Related: Should types by unique? Currently we compare types like (Integer ....) always by comparing all details each time. It would be much faster to just compare unique integer IDs. But how often does that happen? Often the types have to be compatible but not always exactly equal. Although we should make things so that types have to be exactly equal (otherwise just cast it first). For example a function call and function signature should then have exactly the same type IDs.
Structs (derived types) and classes could have an ID and we just use the ID everywhere. Classes and derived types are in symbol table, so we sort of already do this (half way)
Function signatures could be types, and stores in the type table
Idea: types could just be stored in the symbol table, some already are (class/derived type). Some common types like current Integer+kinds (such as i32) could be stored in the global symbol table always, custom types (function signatures, classes, derived types, etc.) could be stored in the symbol table where they first appear; if they are needed as part of a function definition, they could be stored inside the function's symbol table and referenced there; types are then equal if and only if they have the same pointer (serialization/deserialization machinery will handle this properly). If a type is declared in one module and used elsewhere, it has to be accessed via ExternalSymbol, just like any other symbol.

Types and Symbol Table

ASR should have a chained (scoped) symbol table. A symbol table (sometimes called compile-time environment) is composed of two parts:

a mapping of symbol names (strings) to the corresponding symbol information
pointer to parent symbol table/scope/environment

For our purposes, a type is a mathematical set of values and a set of allowed operations on those values. The set can be finite or infinite. Examples:

The i8 type is a finite set of 256 integer values between -128, ..., +127; the operations that are currently allowed in ASR include arithmetic operations, comparisons, casting.
Other finite sets: i16, i32, i64, f32, f64, c32, c64, bool
Function type, such as (i32, i32) -> i32, has infinite number of values (all possible function implementations that satisfy this signature)
Strings are an infinite set of all strings of all sizes
Other infinite sets: BigInt
Tuples, Lists, Dicts, Sets, Structs can be finite or infinite, depending on the element type (Tuple[i8,i8] is finite, but Tuple[str, str] is infinite)

All infinite sets are practically limited by machine limits.

The types in ASR are currently (January 2023) represented by the ttype nodes:

ttype
    = Integer(int kind, dimension* dims)
    | Real(int kind, dimension* dims)
    | Complex(int kind, dimension* dims)
    | Character(int kind, int len, expr? len_expr, dimension* dims)
    | Logical(int kind, dimension* dims)           
    | Set(ttype type)
    | List(ttype type)                                           
    | Tuple(ttype* type)
    | Struct(symbol derived_type, dimension* dims)
    | Enum(symbol enum_type, dimension *dims)
    | Union(symbol union_type, dimension *dims)
    | Class(symbol class_type, dimension* dims)
    | Dict(ttype key_type, ttype value_type)
    | Pointer(ttype type)
    | Const(ttype type)
    | CPtr()
    | TypeParameter(identifier param, dimension* dims)

Expressions

Every expression (expr) node has a type, by having the ttype type parameter.

Example:

| IntegerBinOp(expr left, binop op, expr right, ttype type, expr? value)

* WORK TO COMPLETE *
In the notes on ASR types and symbol tables, which ttype nodes have "int kind" among their parameters?

* SUPPLIED MATERIAL *
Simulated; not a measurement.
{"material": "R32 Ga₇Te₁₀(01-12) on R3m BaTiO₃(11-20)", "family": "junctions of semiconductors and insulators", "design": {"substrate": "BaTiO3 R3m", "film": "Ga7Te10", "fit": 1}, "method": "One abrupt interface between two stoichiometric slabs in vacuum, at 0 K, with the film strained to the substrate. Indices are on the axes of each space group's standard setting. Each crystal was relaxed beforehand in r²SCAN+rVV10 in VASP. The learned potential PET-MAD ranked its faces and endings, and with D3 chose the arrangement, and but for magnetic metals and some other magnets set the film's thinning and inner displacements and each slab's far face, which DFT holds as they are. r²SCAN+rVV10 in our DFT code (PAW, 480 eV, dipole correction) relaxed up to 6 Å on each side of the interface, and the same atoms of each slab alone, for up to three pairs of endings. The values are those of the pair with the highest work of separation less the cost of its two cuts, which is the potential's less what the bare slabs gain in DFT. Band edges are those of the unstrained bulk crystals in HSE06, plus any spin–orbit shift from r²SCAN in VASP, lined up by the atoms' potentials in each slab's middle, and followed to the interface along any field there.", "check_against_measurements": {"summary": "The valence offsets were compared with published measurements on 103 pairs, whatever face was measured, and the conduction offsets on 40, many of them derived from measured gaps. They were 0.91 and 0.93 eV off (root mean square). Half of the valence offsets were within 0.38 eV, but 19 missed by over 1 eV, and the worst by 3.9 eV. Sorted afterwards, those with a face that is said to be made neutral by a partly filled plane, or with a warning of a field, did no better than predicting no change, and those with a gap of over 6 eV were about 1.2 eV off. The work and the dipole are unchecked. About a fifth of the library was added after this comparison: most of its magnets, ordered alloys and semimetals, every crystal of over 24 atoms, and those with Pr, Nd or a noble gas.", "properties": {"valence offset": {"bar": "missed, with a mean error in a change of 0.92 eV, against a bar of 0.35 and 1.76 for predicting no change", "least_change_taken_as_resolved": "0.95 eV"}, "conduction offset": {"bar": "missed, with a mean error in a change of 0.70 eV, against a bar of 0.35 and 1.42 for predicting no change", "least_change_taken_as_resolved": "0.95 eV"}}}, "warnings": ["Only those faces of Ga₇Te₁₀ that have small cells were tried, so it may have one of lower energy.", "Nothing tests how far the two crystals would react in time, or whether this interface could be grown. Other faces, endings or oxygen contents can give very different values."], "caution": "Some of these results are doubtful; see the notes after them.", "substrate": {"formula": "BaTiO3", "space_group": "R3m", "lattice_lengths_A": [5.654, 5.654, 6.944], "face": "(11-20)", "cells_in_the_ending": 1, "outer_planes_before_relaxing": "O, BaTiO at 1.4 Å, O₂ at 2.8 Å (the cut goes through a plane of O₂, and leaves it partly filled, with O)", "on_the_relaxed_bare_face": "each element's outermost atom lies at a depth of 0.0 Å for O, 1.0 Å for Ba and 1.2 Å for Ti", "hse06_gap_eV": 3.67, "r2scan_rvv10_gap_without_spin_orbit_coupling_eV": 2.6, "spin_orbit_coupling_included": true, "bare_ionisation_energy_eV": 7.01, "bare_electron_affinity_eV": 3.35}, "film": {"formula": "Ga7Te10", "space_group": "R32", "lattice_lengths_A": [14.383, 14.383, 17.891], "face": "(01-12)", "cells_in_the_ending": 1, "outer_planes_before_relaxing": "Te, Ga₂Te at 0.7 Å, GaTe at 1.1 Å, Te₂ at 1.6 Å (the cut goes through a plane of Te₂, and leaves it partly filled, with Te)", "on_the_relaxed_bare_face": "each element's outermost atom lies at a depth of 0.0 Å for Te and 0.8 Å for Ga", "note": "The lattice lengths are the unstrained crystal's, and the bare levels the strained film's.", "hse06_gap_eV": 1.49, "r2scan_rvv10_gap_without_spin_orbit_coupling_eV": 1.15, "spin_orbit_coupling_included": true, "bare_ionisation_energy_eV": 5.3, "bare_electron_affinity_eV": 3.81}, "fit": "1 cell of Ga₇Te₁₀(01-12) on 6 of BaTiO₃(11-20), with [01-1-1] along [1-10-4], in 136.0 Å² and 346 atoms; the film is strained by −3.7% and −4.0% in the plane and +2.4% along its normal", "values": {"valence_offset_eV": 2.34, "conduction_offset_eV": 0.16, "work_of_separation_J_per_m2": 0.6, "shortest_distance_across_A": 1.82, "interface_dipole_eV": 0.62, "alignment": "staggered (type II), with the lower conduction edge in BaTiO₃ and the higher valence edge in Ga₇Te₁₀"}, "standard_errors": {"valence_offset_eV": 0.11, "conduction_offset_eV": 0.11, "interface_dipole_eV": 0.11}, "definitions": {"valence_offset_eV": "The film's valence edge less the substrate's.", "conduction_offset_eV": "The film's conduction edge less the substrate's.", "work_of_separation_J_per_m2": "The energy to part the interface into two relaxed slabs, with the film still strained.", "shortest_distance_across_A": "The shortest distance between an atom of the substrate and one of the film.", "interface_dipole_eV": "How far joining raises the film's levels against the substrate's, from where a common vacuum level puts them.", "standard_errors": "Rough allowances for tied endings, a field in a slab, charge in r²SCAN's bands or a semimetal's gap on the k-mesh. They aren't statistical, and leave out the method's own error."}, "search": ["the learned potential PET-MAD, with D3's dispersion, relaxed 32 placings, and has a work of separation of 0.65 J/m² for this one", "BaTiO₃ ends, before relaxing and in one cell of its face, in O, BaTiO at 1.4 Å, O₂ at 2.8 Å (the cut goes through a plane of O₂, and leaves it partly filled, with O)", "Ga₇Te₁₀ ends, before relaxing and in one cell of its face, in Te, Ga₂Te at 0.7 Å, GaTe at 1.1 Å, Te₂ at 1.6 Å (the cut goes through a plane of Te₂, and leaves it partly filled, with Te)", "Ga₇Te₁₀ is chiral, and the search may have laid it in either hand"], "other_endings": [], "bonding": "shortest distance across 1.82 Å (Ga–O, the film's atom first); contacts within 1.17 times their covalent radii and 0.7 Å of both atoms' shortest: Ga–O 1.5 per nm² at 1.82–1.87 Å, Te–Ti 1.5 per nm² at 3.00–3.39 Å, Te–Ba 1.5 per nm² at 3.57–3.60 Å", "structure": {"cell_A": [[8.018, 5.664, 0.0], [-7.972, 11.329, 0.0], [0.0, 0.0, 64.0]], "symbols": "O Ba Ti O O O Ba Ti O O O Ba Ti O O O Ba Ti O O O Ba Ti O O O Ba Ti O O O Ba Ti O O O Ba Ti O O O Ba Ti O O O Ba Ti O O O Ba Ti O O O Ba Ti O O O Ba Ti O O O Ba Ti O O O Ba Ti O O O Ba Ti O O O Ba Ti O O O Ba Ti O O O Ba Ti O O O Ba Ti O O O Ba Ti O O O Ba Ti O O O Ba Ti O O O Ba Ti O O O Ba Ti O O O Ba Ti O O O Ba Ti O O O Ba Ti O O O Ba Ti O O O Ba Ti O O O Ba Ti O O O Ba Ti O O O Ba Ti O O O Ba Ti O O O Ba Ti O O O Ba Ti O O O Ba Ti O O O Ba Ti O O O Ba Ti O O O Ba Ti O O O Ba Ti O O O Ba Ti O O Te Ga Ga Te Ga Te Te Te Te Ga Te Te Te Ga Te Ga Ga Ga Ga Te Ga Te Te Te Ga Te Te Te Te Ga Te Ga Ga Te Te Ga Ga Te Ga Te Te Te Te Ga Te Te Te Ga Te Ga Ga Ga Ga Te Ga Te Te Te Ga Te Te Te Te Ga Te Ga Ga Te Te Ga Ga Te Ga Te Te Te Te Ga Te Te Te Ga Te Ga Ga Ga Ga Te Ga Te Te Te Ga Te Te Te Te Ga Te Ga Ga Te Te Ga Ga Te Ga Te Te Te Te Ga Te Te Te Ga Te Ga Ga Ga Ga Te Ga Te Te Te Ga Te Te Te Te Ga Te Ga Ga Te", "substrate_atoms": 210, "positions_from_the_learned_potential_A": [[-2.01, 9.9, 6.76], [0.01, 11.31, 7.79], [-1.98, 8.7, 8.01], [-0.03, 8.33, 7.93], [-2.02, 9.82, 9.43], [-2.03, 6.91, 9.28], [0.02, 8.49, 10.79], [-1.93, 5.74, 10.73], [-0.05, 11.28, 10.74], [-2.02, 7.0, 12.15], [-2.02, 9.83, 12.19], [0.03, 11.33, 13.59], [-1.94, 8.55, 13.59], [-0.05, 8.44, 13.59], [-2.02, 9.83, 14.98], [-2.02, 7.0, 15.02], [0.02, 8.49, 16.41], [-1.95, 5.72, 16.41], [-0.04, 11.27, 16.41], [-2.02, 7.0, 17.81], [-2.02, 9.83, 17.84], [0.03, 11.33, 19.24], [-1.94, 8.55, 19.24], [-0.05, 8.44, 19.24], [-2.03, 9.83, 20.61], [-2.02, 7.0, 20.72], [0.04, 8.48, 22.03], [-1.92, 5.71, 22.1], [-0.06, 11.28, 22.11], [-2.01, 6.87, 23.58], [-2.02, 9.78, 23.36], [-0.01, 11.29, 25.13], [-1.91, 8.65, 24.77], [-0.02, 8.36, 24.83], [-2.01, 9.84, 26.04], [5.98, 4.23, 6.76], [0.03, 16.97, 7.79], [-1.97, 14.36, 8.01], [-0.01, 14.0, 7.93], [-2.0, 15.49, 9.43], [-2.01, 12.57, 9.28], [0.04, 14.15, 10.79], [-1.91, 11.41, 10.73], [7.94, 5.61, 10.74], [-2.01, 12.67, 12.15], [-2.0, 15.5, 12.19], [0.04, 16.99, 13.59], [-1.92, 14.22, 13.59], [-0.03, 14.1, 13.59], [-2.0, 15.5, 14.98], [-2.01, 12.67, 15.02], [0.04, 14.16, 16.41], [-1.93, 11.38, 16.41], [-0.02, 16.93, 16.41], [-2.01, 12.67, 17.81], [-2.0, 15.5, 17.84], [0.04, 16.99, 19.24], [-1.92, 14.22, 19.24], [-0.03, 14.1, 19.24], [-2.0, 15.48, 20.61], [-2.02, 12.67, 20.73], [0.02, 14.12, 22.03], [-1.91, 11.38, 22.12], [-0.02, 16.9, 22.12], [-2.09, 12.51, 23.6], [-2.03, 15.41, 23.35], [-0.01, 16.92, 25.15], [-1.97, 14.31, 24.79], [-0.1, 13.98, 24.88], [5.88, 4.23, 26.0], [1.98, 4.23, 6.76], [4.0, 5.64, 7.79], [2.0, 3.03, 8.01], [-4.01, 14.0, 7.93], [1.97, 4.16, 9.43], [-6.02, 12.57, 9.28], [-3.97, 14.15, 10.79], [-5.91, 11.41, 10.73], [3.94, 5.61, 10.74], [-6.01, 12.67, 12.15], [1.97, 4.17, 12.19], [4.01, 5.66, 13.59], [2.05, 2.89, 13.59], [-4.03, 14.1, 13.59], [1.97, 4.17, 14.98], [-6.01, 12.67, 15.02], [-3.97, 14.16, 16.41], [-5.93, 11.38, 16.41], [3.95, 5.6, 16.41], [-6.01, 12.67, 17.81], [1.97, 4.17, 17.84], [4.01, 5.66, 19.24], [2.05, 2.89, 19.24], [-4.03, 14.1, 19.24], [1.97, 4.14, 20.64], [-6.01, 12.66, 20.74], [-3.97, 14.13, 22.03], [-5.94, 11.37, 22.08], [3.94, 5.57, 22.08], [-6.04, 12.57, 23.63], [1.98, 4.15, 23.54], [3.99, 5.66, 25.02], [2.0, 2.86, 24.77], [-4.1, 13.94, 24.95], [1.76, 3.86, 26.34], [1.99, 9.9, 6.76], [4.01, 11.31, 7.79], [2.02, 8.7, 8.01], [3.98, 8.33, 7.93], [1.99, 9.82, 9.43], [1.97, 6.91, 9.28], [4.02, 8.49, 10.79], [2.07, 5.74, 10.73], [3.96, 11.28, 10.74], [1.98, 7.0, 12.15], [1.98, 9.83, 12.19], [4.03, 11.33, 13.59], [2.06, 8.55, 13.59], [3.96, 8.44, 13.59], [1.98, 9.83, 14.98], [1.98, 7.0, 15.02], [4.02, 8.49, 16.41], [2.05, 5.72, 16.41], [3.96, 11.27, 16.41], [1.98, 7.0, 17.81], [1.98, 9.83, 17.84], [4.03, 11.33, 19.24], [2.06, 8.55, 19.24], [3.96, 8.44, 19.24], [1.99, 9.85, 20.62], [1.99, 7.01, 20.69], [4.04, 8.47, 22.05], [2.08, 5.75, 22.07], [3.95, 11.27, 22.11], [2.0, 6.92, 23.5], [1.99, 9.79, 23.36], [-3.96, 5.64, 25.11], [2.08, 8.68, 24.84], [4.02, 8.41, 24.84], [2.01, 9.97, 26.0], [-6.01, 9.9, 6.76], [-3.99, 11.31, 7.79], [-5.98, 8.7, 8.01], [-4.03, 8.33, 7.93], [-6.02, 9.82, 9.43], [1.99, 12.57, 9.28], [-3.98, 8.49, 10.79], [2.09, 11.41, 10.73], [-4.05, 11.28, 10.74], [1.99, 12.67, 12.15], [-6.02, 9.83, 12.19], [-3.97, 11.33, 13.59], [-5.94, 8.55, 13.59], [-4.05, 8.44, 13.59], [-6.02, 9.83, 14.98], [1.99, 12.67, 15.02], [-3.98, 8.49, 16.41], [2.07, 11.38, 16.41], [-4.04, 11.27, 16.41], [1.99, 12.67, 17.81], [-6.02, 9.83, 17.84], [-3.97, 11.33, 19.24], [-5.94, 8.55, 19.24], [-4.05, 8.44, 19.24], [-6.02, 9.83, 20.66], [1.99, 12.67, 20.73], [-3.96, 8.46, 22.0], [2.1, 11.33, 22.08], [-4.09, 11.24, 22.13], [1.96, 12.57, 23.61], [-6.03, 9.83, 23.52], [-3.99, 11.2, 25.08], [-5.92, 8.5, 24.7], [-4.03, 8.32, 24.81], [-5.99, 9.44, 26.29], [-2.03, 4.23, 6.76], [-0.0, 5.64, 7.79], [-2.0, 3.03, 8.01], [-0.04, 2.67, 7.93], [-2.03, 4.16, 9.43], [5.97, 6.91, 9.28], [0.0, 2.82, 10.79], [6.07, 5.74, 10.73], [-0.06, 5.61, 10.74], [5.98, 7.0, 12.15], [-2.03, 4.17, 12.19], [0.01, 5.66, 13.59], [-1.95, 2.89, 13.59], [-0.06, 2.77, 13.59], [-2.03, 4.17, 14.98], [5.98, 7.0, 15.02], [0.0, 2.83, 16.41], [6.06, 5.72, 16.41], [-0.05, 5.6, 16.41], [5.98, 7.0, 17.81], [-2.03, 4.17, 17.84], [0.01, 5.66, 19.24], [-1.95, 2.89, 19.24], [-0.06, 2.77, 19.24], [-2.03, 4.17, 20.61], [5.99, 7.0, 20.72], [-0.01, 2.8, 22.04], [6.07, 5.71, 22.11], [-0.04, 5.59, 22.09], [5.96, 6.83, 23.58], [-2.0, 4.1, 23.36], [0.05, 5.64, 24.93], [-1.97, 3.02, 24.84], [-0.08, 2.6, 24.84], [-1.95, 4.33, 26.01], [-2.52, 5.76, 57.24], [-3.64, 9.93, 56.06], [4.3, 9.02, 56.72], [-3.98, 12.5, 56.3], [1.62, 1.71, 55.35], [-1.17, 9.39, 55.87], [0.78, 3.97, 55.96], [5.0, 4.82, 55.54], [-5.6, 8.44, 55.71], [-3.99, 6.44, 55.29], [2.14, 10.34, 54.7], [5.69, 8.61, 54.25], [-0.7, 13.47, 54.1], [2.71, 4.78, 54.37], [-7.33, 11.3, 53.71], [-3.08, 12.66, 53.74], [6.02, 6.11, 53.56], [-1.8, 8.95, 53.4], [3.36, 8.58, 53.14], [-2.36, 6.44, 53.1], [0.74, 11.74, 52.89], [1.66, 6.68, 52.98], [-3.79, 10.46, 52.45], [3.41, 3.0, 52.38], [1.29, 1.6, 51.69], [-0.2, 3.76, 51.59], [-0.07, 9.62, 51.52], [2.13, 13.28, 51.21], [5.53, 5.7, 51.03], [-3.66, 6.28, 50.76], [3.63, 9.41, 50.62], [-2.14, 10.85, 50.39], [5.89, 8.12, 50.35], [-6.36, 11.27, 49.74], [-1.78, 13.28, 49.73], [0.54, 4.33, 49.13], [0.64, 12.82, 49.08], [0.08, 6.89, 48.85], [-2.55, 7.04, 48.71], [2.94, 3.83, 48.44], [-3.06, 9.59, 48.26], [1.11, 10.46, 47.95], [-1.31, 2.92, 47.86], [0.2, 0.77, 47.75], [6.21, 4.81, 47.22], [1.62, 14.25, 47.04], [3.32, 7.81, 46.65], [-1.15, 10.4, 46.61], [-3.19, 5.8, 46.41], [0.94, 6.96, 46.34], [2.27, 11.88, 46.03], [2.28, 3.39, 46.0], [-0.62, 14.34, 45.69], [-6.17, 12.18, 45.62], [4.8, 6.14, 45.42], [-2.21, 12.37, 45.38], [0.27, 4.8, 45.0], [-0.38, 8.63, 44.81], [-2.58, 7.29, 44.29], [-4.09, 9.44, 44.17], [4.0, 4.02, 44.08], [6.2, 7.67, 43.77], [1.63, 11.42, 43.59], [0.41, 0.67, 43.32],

* TASK RESPONSE *
Integer, Real, Complex, Character, Logical